New Zealand hotel and casino operator SkyCity Entertainment Group has reported flat normalised earnings and profit in full year financial results released on Wednesday.
However the company is emphasising that its major construction projects in Auckland and Adelaide are coming to an end in calendar 2020 and improved earnings will result from lower capex and continuing tight control of costs.
Chief Executive Graeme Stephens told AGB that after those projects were completed the company “would reposition to a new normal with a likely 5 percent after tax yield at the current share price.”
Normalised profit after tax (NPAT) in the year to June rose by 1.9 percent to $173 million (USD112 million) and EBITDA was up just 1.3 percent to $342.7 million ($223 million) as the company reported “a more challenging operating environment and one-off impacts to its profitability.”
Local media have focused on the reported profit result which dropped 14.7 per cent to NZ$146.6 million ($95 million) and the 4 percent drop in EBITDA to $298 million ($194 million) due to the sale of the Darwin casino during the year and a lower win rate in International Business.
Normalised revenue was $1.119 million, up 1.6 percent with normalised net profit of $173 million up 1.9 percent. Normalised earnings per share were steady at 25.6cps (25.4cps in the previous year.)

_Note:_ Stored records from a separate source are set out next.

Formula & Symmetry & System & Method & Remark & Result \\
\hline
Mo$_3$Al$_8$ & C2/m & Au atom occupying a Mo lattice site (11-fold site), 1/9 substitution & DFT-r2SCAN & - & lattice parameter a 9.096 Å; unit-cell parameter b 3.676 Å; c-axis lattice parameter 10.08 Å; average of the 11 shortest interatomic distances from the doping site 2.796 Å; change in cell volume per atom 0.621 % \\
La5CoSn & P4/mmm & Au substituting for Co, 1 in 4 & vdW-DF-C09 & doubtful: it includes the strain energy of another functional's geometry & ΔE$_{sub}$ -1.12 eV \\
HfRhNiSn & F-43m & neutral Rh-on-Hf antisite, calculated in a cell of 32 atoms & HISS & - & electronic DOS in a window of about ±0.4 eV centered on the Fermi energy 0.431 states/eV per atom \\
Ti2W3 & R-3m & (0001) surface, 9.1 Å film & TM & - & electronic DOS in a window of about ±0.2 eV centered on the Fermi energy 1.306 states/eV per atom \\
(100) TaCo$_3$ surface & I4/mmm & 9.0-Å-thick slab & DFT-r2SCAN & - & computed band-gap energy 0.00 eV \\
Y$_3$RhGe$_3$ & P-1 & - & DFT-r2SCAN & - & lattice parameter a 4.263 Å; unit-cell parameter b 5.780 Å; c-axis lattice parameter 13.15 Å \\
Zr$_6$N$_6$TeS$_2$ & P-31m & - & DFT-r2SCAN & - & formation energy per atom -1.83 eV atom⁻¹ \\
(100) TiTaCu surface & P4/nmm & 4.8-Å-thick slab & r2SCAN+D3(BJ) & - & electronic DOS in a window of about ±0.2 eV centered on the Fermi energy 0.823 states/eV per atom \\
K$_2$NiO$_2$ & I4/mmm & - & DFT-r2SCAN & - & formation energy per atom -1.33 eV atom⁻¹ \\
LaCu$_7$O$_{12}$ & Im-3 & neutral La-on-Cu antisite (4-fold site), calculated in a cell of 40 atoms & DFT-PBEsol & - & electronic DOS in a window of about ±0.4 eV centered on the Fermi energy 0.445 states/eV per atom \\
Ti3Te & Pm-3n & - & DFT-HSE06 & - & electronic DOS in a window of about ±0.4 eV centered on the Fermi energy 1.063 states/eV per atom \\
Ti$_3$MoNi$_4$Si$_4$ & Pm & - & BLYP & - & electronic DOS in a window of about ±0.4 eV centered on the Fermi energy 0.635 states/eV per atom \\
Ta$_3$V$_8$Au & P3m1 & - & r2SCAN+rVV10 & - & electronic DOS in a window of about ±0.4 eV centered on the Fermi energy 0.944 states/eV per atom \\
Cs4Cl3Br & I4/mmm & (100) surface, 3.5 Å film & DFT-PBEsol & - & conduction band minimum below the vacuum level 1.21 eV \\
Nb2S & C2/m & (100) surface, 13.6 Å film & DFT-PBEsol & - & electronic DOS in a window of about ±0.2 eV centered on the Fermi energy 0.580 states/eV per atom \\
(001) Zr$_2$Sn surface & Pnma & 13.7-Å-thick slab & DFT-HSE06 & doubtful: it includes the strain energy of another functional's geometry & surface energy per unit area 1.83 J/m^2 \\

First-principles data

Crystal & Space group & System & Functional & Result & experiment \\
\hline
molybdomenite (PbSeO$_{3}$) & - & - & hybrid DFT (HSE06) & computed bandgap 4.01 eV & band gap 3.17 eV \\
orthorhombic CsRbPt$_{3}$Se$_{4}$ & Fmm2, no. 42 & temperature: 300 & Boltzmann equation in PET-MAD, on a structure that the potential relaxed and DFT didn't & MLIP-BTE ⟨κ$_{lat}$⟩ at 300 K 1.00 W m⁻¹ K⁻¹; BTE-calculated κ$_{latt}$ in the direction of easiest heat flow at 300 K (ML interatomic potential) 1.53 W m⁻¹ K⁻¹; lattice thermal conductivity along the least conductive direction at 300 K (BTE, machine-learned potential) 0.21 W m⁻¹ K⁻¹; MLIP-based Boltzmann-transport lattice thermal conductivity anisotropy (highest/lowest direction) at 300 K 7.41; mean lattice contribution to the thermal conductivity at 300 K with all elements monoisotopic (Boltzmann equation, machine-learnt potential) 1.00 W m⁻¹ K⁻¹; average phonon linewidth-to-frequency ratio at 300 K from the Boltzmann transport equation with a machine-learned interatomic potential 2.8 % & - \\
rhombohedral K$_{2}$Sn$_{2}$O$_{3}$ & - & - & r2SCAN, averaged at 300 K & avg. m$_{h}$* 0.25 mₑ & - \\
rhombohedral MgGaBr$_{3}$ & R-3, no. 148 & - & vdW-DF3-opt2 & atomic volume 29.4 Å^3/atom & - \\
InSBr & R3m & - & DFT (r2SCAN) & m$_{h}$* along the heaviest direction 3.19 mₑ; splitting between the top two valence bands at the VBM 0.33 eV; minimum interband spacing to the next-higher band over near-edge electron states 2.79 eV; smallest energy separation to the next band among states near the valence band maximum 0.00 eV; average in-plane hole effective mass (r2SCAN) 3.19 mₑ & - \\
orthorhombic AlI$_{3}$ & Imm2, no. 44 & - & r2SCAN+rVV10 & atomic volume 40.0 Å^3/atom & AlI3 (P21/c): volume 41.17 Å³/atom (diffraction) \\
Nb$_2$O$_8$ScTb & P2 & - & DFT (PBEsol) & ρ 6.18 g cm⁻³ & - \\
cubic Mg$_{3}$SbN & Pm-3m, no. 221 & - & DFT (r2SCAN) & enthalpy of formation -0.75 eV per atom & - \\
ZnAl2SiP4 & P2221 & - & r2SCAN+rVV10 & computed minimum vertical gap between the valence and conduction bands 1.55 eV & - \\
orthorhombic BaTiO$_{3}$ & C222$_{1}$, no. 20 & - & DFT (r2SCAN) & E$_{hull}$ (compound itself excluded from the hull) 30 meV atom⁻¹ & - \\
PbS & C2/m & - & DFT (r2SCAN) & ρ 6.98 g cm⁻³; E$_{hull}$ (compound itself excluded from the hull) 29 meV atom⁻¹; cohesive energy of the solid 3.52 eV per atom & PbS (Fm-3m): cohesive energy 570 kJ/mol (heats of formation); PbS (galena, Fm-3m): density 7.6 g/cm³ \\
Hg2GeO4 & Fddd & - & hybrid DFT (HSE06) & computed minimum vertical gap between the valence and conduction bands 2.55 eV & - \\
rhombohedral Ra$_{2}$SbI & R-3m, no. 166 & - & G0W0 with spin-orbit coupling & computed bandgap 1.98 eV & - \\
double perovskite Ba$_{2}$LuTaO$_{6}$ & - & - & hybrid DFT (HSE06) & computed bandgap 5.07 eV & - \\
cubic Ru$_{2}$BeAl & Fm-3m, no. 225 & - & DFT (PBEsol) & logarithmically averaged phonon energy ħω_log 8.9 meV; London penetration depth λ$_{L}$ in the clean limit 33 nm; ξ$_{0}$ (clean limit) 44 nm; Fermi-surface variation of the superconducting energy gap Δ 40 %; λ⟨ω²⟩ 286 meV² & - \\
rhombohedral CsSbTe$_{2}$ & R-3m, no. 166 & - & DFT (PBE) & ρ 5.22 g cm⁻³; E$_{hull}$ (compound itself excluded from the hull) 15 meV atom⁻¹; cohesive energy of the solid 2.59 eV per atom & - \\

DFT results

| Formula | System | Method | Remark | Result |
|---|---|---|---|---|
| amorphous Al2O3 with 7.2 OH per nm² | Mo(C6H6)2 adsorbed, 1.11 nm² cell | transition-state theory on r²SCAN+rVV10 | not checked against measurements; a structure isn't fully relaxed; one patch of a glass that a learned potential made; the slab has a lower form | activation energy for molecular desorption from the Arrhenius equation at 250 °C 0.79 eV; log10(A_des / s⁻¹) for molecular desorption at 250 °C 16.5; log10 k_des (k_des in s⁻¹) for desorption of the intact molecule at 150 °C 7.0; log10 k_des (k_des in s⁻¹) for desorption of the intact molecule at 250 °C 8.8; log10 k_des (k_des in s⁻¹) for desorption of the intact molecule at 350 °C 10.0; log10 k_des (k_des in s⁻¹) for desorption of the intact molecule at 450 °C 10.9 |
| Si0.5Ge0.5(100), with OH on each dimer's Si and H on its Ge, on alternate sides of the row | aniline adsorbed, 1.22 nm² cell | transition-state theory on rev-vdW-DF2//r²SCAN+rVV10 | not checked against measurements; one random arrangement of the alloy | activation energy for molecular desorption from the Arrhenius equation at 250 °C 0.61 eV; log10 k_des (k_des in s⁻¹) for desorption of the intact molecule at 150 °C 10.2; log10 k_des (k_des in s⁻¹) for desorption of the intact molecule at 250 °C 11.6; log10 k_des (k_des in s⁻¹) for desorption of the intact molecule at 350 °C 12.6 |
DFT results

## intermetallic CaNiGa4 (001) surface in Pmma, 13.6 Å film
BEEF-vdW results
work function: 3.41 eV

PBEsol+SOC run on Al2NiTi (P4/mmm), (110)-oriented surface, 4.0 Å thick film finished: surface energy = 1.86 J/m²
r²SCAN run on Ti2CuH2 (I4/mmm), (100) surface, 9.3 Å film finished: distance between the film's outermost nuclei = 8.407 Å, shortest distance between two atoms = 1.827 Å
r²SCAN run on O2V (P-1), (010)-oriented surface, 5.0 Å thick film finished: largest spin moment on one atom = 1.462 μB
rev-vdW-DF2 run on Ni5AlS2 (I4/mmm) finished: volume = 13.5 Å³ per atom
HISS run on anticotunnite Li2O, phosphorus dopant on an oxygen site, x_P = 25% finished: calculated gap between filled and empty levels = 0.000 eV
r²SCAN run on Hf4Zr3Ti (Pmn21), (010) surface, 12.6 Å film finished: work function = 3.13 eV
r²SCAN run on Ir3Rh, (111) film, about 9 Å thick finished: work function = 5.45 eV
GGA-PBEsol run on Mo5Ta3 (I4mm), (100)-oriented surface, 11.2 Å thick film finished: work function = 4.62 eV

Simulation summary

Cd₂HgMgSSe₃ [Pm] / DFT-PBEsol / lowest optical phonon frequency at Γ (imaginary shown as negative) 25.83 cm-1
IK₂O₆Y [Fm-3m], (001) biaxial strain, ε = +2% / MACE-MPA-0 (machine-learned potential) / lowest optical phonon frequency at Γ (imaginary shown as negative) 95.44 cm-1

Simulation summary

formula & space group & case & method & density-of-states mass of the holes in HSE06 [mₑ] \\
\hline
Sc2TeSe2 & Fddd, orthorhombic & carriers: holes & HSE06 with spin-orbit coupling where it matters, at 300 K & 0.32 \\
Ag3Ge5P6 & I-43m & - & HSE06 with spin-orbit coupling where it matters, at 300 K & 5.34 \\
α-germanium telluride & R3m, rhombohedral & - & HSE06 with spin-orbit coupling where it matters, at 300 K & 0.83 \\
HgCd3Te4 & P-43m, cubic & - & HSE06 with spin-orbit coupling where it matters, at 300 K & 0.74 \\
Te17Se12 & P1, triclinic & - & HSE06 with spin-orbit coupling where it matters, at 300 K & 1.18 \\
copper aluminum ditelluride (CuAlTe2) & I-42d, tetragonal & - & HSE06 with spin-orbit coupling where it matters, at 300 K & 0.52 \\
Ag2GeS3 & Cmc21, orthorhombic & - & HSE06 with spin-orbit coupling where it matters, at 300 K & 1.62 \\
SrBe3O4 & P-62c, hexagonal & - & HSE06 with spin-orbit coupling where it matters, at 300 K & 2.44 \\
Cd2ZnSe3 & Imm2, orthorhombic & - & HSE06 with spin-orbit coupling where it matters, at 300 K & 0.66 \\
Ag3PSe4 & Pmn21 & - & HSE06 with spin-orbit coupling where it matters, at 300 K & 2.53 \\
HfSe2S & P21/m, monoclinic & - & HSE06 with spin-orbit coupling where it matters, at 300 K & 2.90 \\
PtSnSe & P213 & - & HSE06 with spin-orbit coupling where it matters, at 300 K & 1.11 \\
In3AlP4 & I-42m, tetragonal & - & HSE06 with spin-orbit coupling where it matters, at 300 K & 0.75 \\
Ag2MgSnTe4 & I-42m, tetragonal & - & HSE06 with spin-orbit coupling where it matters, at 300 K & 0.41 \\
InAlSb2 & P-4m2, tetragonal & - & HSE06 with spin-orbit coupling where it matters, at 300 K & 0.23 \\
CdZn2Te3 & Cc, monoclinic & - & HSE06 with spin-orbit coupling where it matters, at 300 K & 0.68 \\
CuHg2AlTe4 & Pmn21 & - & HSE06 with spin-orbit coupling where it matters, at 300 K & 0.38 \\
HfTaN3 & Pnma, orthorhombic & - & HSE06 with spin-orbit coupling where it matters, at 300 K & 0.57 \\
PtSiSb & Pbca, orthorhombic & - & HSE06 with spin-orbit coupling where it matters, at 300 K & 0.75 \\
cubic boron phosphide & - & - & HSE06 with spin-orbit coupling where it matters, at 300 K & 0.91 \\
Cu2CdGeTe2S2 & C2, monoclinic & - & HSE06 with spin-orbit coupling where it matters, at 300 K & 0.47 \\
AgMg2InS4 & Cm, monoclinic & - & HSE06 with spin-orbit coupling where it matters, at 300 K & 2.78 \\
In5As3Se3 & Cm & carriers: holes & HSE06 with spin-orbit coupling where it matters, at 300 K & 0.48 \\
PtN2 & Pa-3 & - & HSE06 with spin-orbit coupling where it matters, at 300 K & 1.60 \\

Turnover in International Business reached $14.1 billion, a record for the company and up 18.9 percent on the previous year, although the win rate was just 1.0 percent compared to a theoretical rate of 1.35 percent which had contributed to lower reported profits.
Chief Executive Graeme Stephens called it a solid result. “We have continued the positive momentum of the last couple of years and our operating results were slightly ahead of expectations.”
He noted that the success was still largely a New Zealand story. “Our combined New Zealand properties grew their earnings by 2.5 percent during FY19 while EBITDA in Adelaide was down 6.8 percent to disruption from building works on the site.
The sale of the Darwin casino and the sale of the concession on the company’s main site car parks in Auckland had released around NZ$450 million, which the company will use to repay debt and fund on market share buy backs.
SkyCity is maintaining a final dividend of 10cps taking the total dividend to 20cps, the same as in previous years.
Company shares listed on the NZX closed yesterday at $3.97 down four cents on the previous day’s close.